Chinese AI venture investment deals fell 63 percent in value during the first half of 2019, but AI leaders remain upbeat
As mentioned in Wednesday’s post, investment in Chinese tech ventures has continued to slow down throughout the first half of 2019. As we leave H1 behind, more and more data is coming out to support this.
Yesterday, the South China Morning Post published figures from Beijing-based information source ITJUZI.com, reporting that ‘new economy’ investments in China continued their slide into the second quarter, dropping 62 per cent year -on-year to RMB 154.3 billion ($22.4 billion). The only bit of good news was that the overall rate of decline in investment may have slowed from Q1 to Q2.
Meanwhile, the number of AI-specific investment deals fell to 30 from 55 during the same period last year, with the overall value of those deals dropping 63 percent year-on-year.
Of course, there are a long list of factors influencing the slowing of Chinese tech investments, but the slowing global and regional APAC economic growth is a powerful one. Earlier this month, the World Bank advised that China economic growth may decelerate from 6.6 percent in 2018 to 6.2 percent in 2019. The ongoing trade dispute between the U.S. and China certainly isn’t helping and, by all accounts, is going to remain an unsettling factor for some time to come.

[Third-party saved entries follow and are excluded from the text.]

Computed values

According to r2SCAN-D4//PBE0-D3(BJ), the gas-phase reaction AlH3 + H2S → AlH2(SH) + H2 (remark: not checked against measurements) has a reaction enthalpy at 298 K of -112.8 kJ/mol.

According to ωB97M-V//ωB97X-D3(BJ), the gas-phase reaction HN(CH3)2 + Si(OCH3)(OSiH3)3 → Si(OH)(OSiH3)3 + N(CH3)3 (second reactant: a molecular model of a methoxy group; surface modeled: silica) (remark: not checked against measurements) has a reaction enthalpy at 298 K of -39.1 kJ/mol, a Gibbs energy of reaction at 100 °C and 1 bar of -33.1 kJ/mol, a Gibbs energy of reaction at 200 °C and 1 bar of -32.3 kJ/mol, a Gibbs energy of reaction at 300 °C and 1 bar of -31.7 kJ/mol and a Gibbs energy of reaction at 400 °C and 1 bar of -31.3 kJ/mol.

According to r2SCAN-D4//PBE0-D3(BJ), the gas-phase reaction cyclo[CH2CH2CH2CH2CH2CH2] → cyclo[CH2CH2CH2CH2CH2CH] + H has a reaction enthalpy at 298 K of 388.3 kJ/mol.

At the r2SCAN-D4//PBE0-D3(BJ) level, the gas-phase reaction RuOF2 → RuF2 + O (remark: not checked against measurements; a ground state's spin is unsure; spin-orbit coupling is treated only roughly) shows a reaction enthalpy at 298 K of 441.4 kJ/mol.

At the r2SCAN+rVV10//PBE0-D3(BJ) level, the gas-phase reaction Rh(EtCp)(cod) → Rh(cod) + EtCp (cod: 1,5-cyclooctadiene) (remark: not checked against measurements) shows a reaction enthalpy at 298 K of 383.6 kJ/mol.

At the r2SCAN+rVV10//PBE0-D3(BJ) level, the gas-phase reaction SiCl3OCH3 → SiCl3OCH2 + H (remark: not checked against measurements) shows a reaction enthalpy at 298 K of 391.8 kJ/mol.

According to CCSD(T)//ωB97X-D3(BJ), the abstraction reaction Ta(CH3)3Cl2 + H → Ta(CH3)3Cl + HCl in the gas phase (remark: the same calculation in ωB97M-V missed its lab check on transition metals' reaction enthalpies; strong spin-orbit coupling is left out) has a reaction enthalpy at 298 K of -2.9 kJ/mol.

According to r2SCAN-D4//PBE0-D3(BJ), the gas-phase reaction AlH3(NEtMe2) + H2O → AlH2(OH)(NEtMe2) + H2 (remark: not checked against measurements) has a reaction enthalpy at 298 K of -126.4 kJ/mol.

According to ωB97M-V//ωB97X-D3(BJ), the gas-phase abstraction MoO2Br2 + CH3 → MoO2Br + CH3Br (remark: this method missed its lab check on transition metals' reaction enthalpies) has a reaction enthalpy at 298 K of 40.0 kJ/mol, a Gibbs energy of reaction at 100 °C and 1 bar of 31.1 kJ/mol, a Gibbs energy of reaction at 200 °C and 1 bar of 29.1 kJ/mol, a Gibbs energy of reaction at 300 °C and 1 bar of 27.4 kJ/mol and a Gibbs energy of reaction at 400 °C and 1 bar of 25.8 kJ/mol.

According to ωB97M-V//ωB97X-D3(BJ), the gas-phase reaction Mo(CO)5 + cyclo[NHSiH2NHSiH2] → MoH(cyclo[NSiH2NHSiH2])(CO)5 (second reactant: a molecular model of a silazane ring of two Si; surface modeled: silicon nitride) (remark: not checked against measurements; a structure keeps a stray imaginary mode) has a reaction enthalpy at 298 K of 11.9 kJ/mol, a Gibbs energy of reaction at 100 °C and 1 bar of 68.9 kJ/mol, a Gibbs energy of reaction at 200 °C and 1 bar of 85.3 kJ/mol, a Gibbs energy of reaction at 300 °C and 1 bar of 101.6 kJ/mol and a Gibbs energy of reaction at 400 °C and 1 bar of 117.9 kJ/mol.

At the ωB97M(2)//PBE0-D3(BJ) level, the gas-phase reaction Sc(NEtMe)3 → ScH(NEtMe)2 + MeN=CHMe (remark: not checked against measurements) shows a reaction enthalpy at 298 K of 183.2 kJ/mol.

According to ωB97M-V//ωB97X-D3(BJ), the gas-phase reaction WCl5 + Si(OH)2(OSiH3)2 → W(OSi(OH)(OSiH3)2)Cl4 + HCl (second reactant: a molecular model of a geminal silanol; surface modeled: silica) (remark: not checked against measurements; strong spin-orbit coupling is left out) has a reaction enthalpy at 298 K of -58.3 kJ/mol, a Gibbs energy of reaction at 100 °C and 1 bar of -40.1 kJ/mol, a Gibbs energy of reaction at 200 °C and 1 bar of -34.8 kJ/mol, a Gibbs energy of reaction at 300 °C and 1 bar of -29.5 kJ/mol and a Gibbs energy of reaction at 400 °C and 1 bar of -24.2 kJ/mol.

1. Mg<sub>4</sub>Pd<sub>2</sub>Ag<sub>3</sub> (P-3m1): r²SCAN formation enthalpy -0.38 eV/atom
2. PbHgSSe (P3m1): vdW-DF-cx (remark: doubtful: it includes the strain energy of another functional's geometry) formation enthalpy -0.34 eV/atom
3. pyrochlore In<sub>2</sub>Ir<sub>2</sub>O<sub>7</sub>: HSE06 formation enthalpy -1.07 eV/atom
4. YAl<sub>5</sub>N<sub>6</sub> (P2/m): PBEsol formation enthalpy -1.31 eV/atom
5. Y<sub>2</sub>NiZn (Fm-3m): r²SCAN formation enthalpy -0.35 eV/atom
6. MgVO3 (Cmcm): r2SCAN+rVV10 (remark: doubtful: it includes the strain energy of another functional's geometry) formation enthalpy -2.84 eV/atom
7. SnGeSTe (Pm): r2SCAN+rVV10 formation enthalpy -0.26 eV/atom
8. Nb<sub>2</sub>Ir<sub>2</sub>In (P4/mbm): r2SCAN+D3(BJ)+SOC (remark: doubtful: it includes the strain energy of another functional's geometry) formation enthalpy -0.47 eV/atom
9. Mg<sub>6</sub>AuZn (I4/mmm): PBEsol formation enthalpy -0.17 eV/atom
10. TiRhCoSn (F-43m): LDA (remark: not the ground state; doubtful: it includes the strain energy of another functional's geometry) formation enthalpy -0.51 eV/atom
11. HfZr<sub>7</sub>C<sub>4</sub>N (R3m): r²SCAN formation enthalpy -1.04 eV/atom
12. Ru<sub>5</sub>PtAg<sub>4</sub>Cu<sub>4</sub> (P-1): HSE06 formation enthalpy 0.26 eV/atom
13. SrCaCu4O6 (Pmm2): PBEsol formation enthalpy -1.42 eV/atom
14. NbO<sub>2</sub> (P-1): vdW-DF2 (remark: doubtful: it includes the strain energy of another functional's geometry) formation enthalpy -2.83 eV/atom [experimental value: NbO2 (I41/a): formation enthalpy = -796.2 kJ/mol, or -2.751 eV/atom (298 K)]
15. MgGa<sub>2</sub>Te<sub>4</sub> (R-3m): rVV10 formation enthalpy -0.43 eV/atom
16. layered perovskite Sr2RuO4 (I4/mmm): LDA formation enthalpy -2.48 eV/atom
17. Hf2Cu2GeSiBiSb (I212121): LDA (remark: doubtful: it includes the strain energy of another functional's geometry) formation enthalpy -0.19 eV/atom
18. Zr3SOSe3Te (Cm): MACE-MPA-0 (machine-learned potential) (remark: doubtful: it includes the strain energy of another functional's geometry) formation enthalpy -1.59 eV/atom
19. Ba<sub>4</sub>Ta<sub>2</sub>O<sub>9</sub> (P6<sub>3</sub>/m): optB86b-vdW (remark: doubtful: it includes the strain energy of another functional's geometry) formation enthalpy -3.21 eV/atom
20. ZrMnCu<sub>4</sub> (F-43m): PBEsol formation enthalpy -0.03 eV/atom
21. SrRuP<sub>2</sub>O<sub>8</sub> (C2/m): LDA formation enthalpy -2.48 eV/atom
22. TiTa<sub>2</sub>V<sub>3</sub>C<sub>3</sub> (P3m1): PBEsol formation enthalpy -0.55 eV/atom
23. V<sub>11</sub>Pt (Immm): HSE06 (remark: doubtful: it includes the strain energy of another functional's geometry) formation enthalpy -0.22 eV/atom
24. Mg<sub>2</sub>ZnO<sub>3</sub> (P2/m): HSE06 formation enthalpy -2.38 eV/atom
25. Sc<sub>2</sub>Pd<sub>2</sub>Sn (P4/mbm): PBEsol formation enthalpy -0.91 eV/atom
26. Hf<sub>8</sub>Ni<sub>4</sub>As<sub>3</sub>P (Cm): HSE06 formation enthalpy -0.92 eV/atom
27. CaZnO2 (P3121): PBEsol formation enthalpy -2.18 eV/atom
28. NbPt<sub>3</sub>Al<sub>2</sub> (P4/mmm): MACE-MPA-0 (machine-learned potential) formation enthalpy -0.87 eV/atom
29. BaPbCu<sub>4</sub>O<sub>4</sub> (I-4m2): HSE06 formation enthalpy -1.05 eV/atom
30. Ru<sub>3</sub>CoNiAl<sub>5</sub> (P4mm): MACE-MPA-0 (machine-learned potential) formation enthalpy -0.66 eV/atom
31. Ba<sub>2</sub>SrSnO (P4/mmm): PBEsol formation enthalpy -1.47 eV/atom
32. Li<sub>4</sub>Al<sub>2</sub>GaBSe<sub>8</sub> (C2): r²SCAN formation enthalpy -1.05 eV/atom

However, the sheer volume of activity in China’s emerging technology sectors and global expansion of leading AI developers has ensured that the AI sector remains overwhelmingly positive. Of the RMB 362.9 billion ($52.6 billion) of fundraising deals during H1, the largest — by far — were AI tech or AI-driven.
In light of the slowdown in VC activity, China Money Network recently surveyed a panel of Chinese AI experts, who seem to confirm that the AI industry’s own outlook for AI investments in China remains very positive.